In a highly contested award season — complete with controversial nominations and back-and-forth proclamations about what would be aired in the televised event — one of the loudest complaints, since the nominations were released in Jan. 22, has been the lack of female directors nominated in this year’s “Best Director” category.
Female directors have always struggled to receive recognition from the Academy. In the past, only five have been able to include their names on the Best Director shortlist, including Greta Gerwig (“Lady Bird”), Lina Wertmuller (“Seven Beauties”), Jane Champion (“The Piano”), Sophia Coppola (“Lost in Translation”) and the only winner of the award, Kathryn Bigelow (“The Hurt Locker”).
This year, films the Academy would normally gravitate toward, such as “On the Basis of Sex” (dir. Mimi Leder), “Mary Queen of Scots” (dir. Josie Rourke) and “Can You Ever Forgive Me?” (dir. Marielle Heller), were ignored in the Best Director category.
Last year, many notable feature-length films and documentaries directed and written by women over a diverse range of subjects and mediums garnered more positive ratings than some of the Academy’s nominees. In the spirit of what the Academy Awards missed out on, they are compiled here for your streaming pleasure.
“Private Life,” directed and written by Tamara Jenkins, is a stunningly intimate look into the fertility struggles between Kathryn Hahn’s character Rachel and Paul Giamatti’s character Richard in New York City. Jenkins utilizes humor and drama to create a captivating insight on one marriage and the strength of their makeshift family.
“Kindergarten Teacher,” directed and written by Sara Colangelo, brilliantly showcases Maggie Gyllenhaal’s talent as she portrays a Staten Island kindergarten teacher, Lisa, who becomes obsessed with her student, who shows a natural affinity for poetry. Based on the 2014 Israeli film of the same name, Colangelo traces Lisa’s descent at a thrilling pace.
“Shirkers,” directed and written by Sandi Tan, follows Tan as she attempts to retrace the path of “Shirkers.” A young Tan and her friends originally set out to shoot on the first road movie in Singapore in 1992, eventually losing all of their footage to their older American teacher, Georges, who ran away with the 16mm film. “Shirkers” weaves a beautiful tale on the power of film and creativity to both inspire and destroy.
“You Were Never Really Here,” directed and written by Lynn Ramsey, follows Joaquin Phoenix’s Joe, a Gulf War veteran with PTSD and a hired gun, as he attempts to find the kidnapped daughter of a politician, navigating a world of sex trafficking and his own personal quest for revenge. The sharp direction and editing is what makes this film stand out in a lean one hour and 35 minutes of little dialogue and heavy action.
“Skate Kitchen,” directed and written by Crystal Moselle, follows Long Island teenage skater Camille as she befriends a group of New York City female skateboarders, chronicling the ups and downs of female friendships and the strength of a girl gang.

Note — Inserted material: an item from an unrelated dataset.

| Compound | Space group | Case | Method | Remark | Result |
|---|---|---|---|---|---|
| tetragonal Au4Mo | I4/m | (110) slab | ML-r2SCAN | - | tensile surface stress averaged over directions 1.91 N/m |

The background of a hot New York summer becomes another character in Moselle’s memorably endearing film in a year of multiple skateboard oriented films.
Out of the 250 top grossing films of 2018, only eight percent were women, according to the Center of the Study of Women in Television and Film. By supporting more female directors in the independent film industry, where they thrive, change can be made in the decisions of major studio heads. For those wishing to support more female directors going into 2019, there are more films currently available on streaming platforms. By supporting measures like those initiated by Regina King to lift women in the film industry, we might just be able to make 2019 the year of female directors.
More female-directed films of 2018 and where to stream them… “Happy As Lazzaro” dir. Alice Rohrwacher (available on Netflix), “The Rider” dir. Chloe Zhao (available with a Starz subscription), “Madeline’s Madeline” dir. Josephine Decker (available on Kanopy), “Miseducation of Cameron Post” dir. Desiree Akhavan (available on Kanopy), “Leave No Trace” dir. Debra Granik (available on Amazon Prime), “The Tale” dir. Jennifer Fox (available with a HBO subscription), “Night Comes On” dir. Jordana Spiro (available on Kanopy).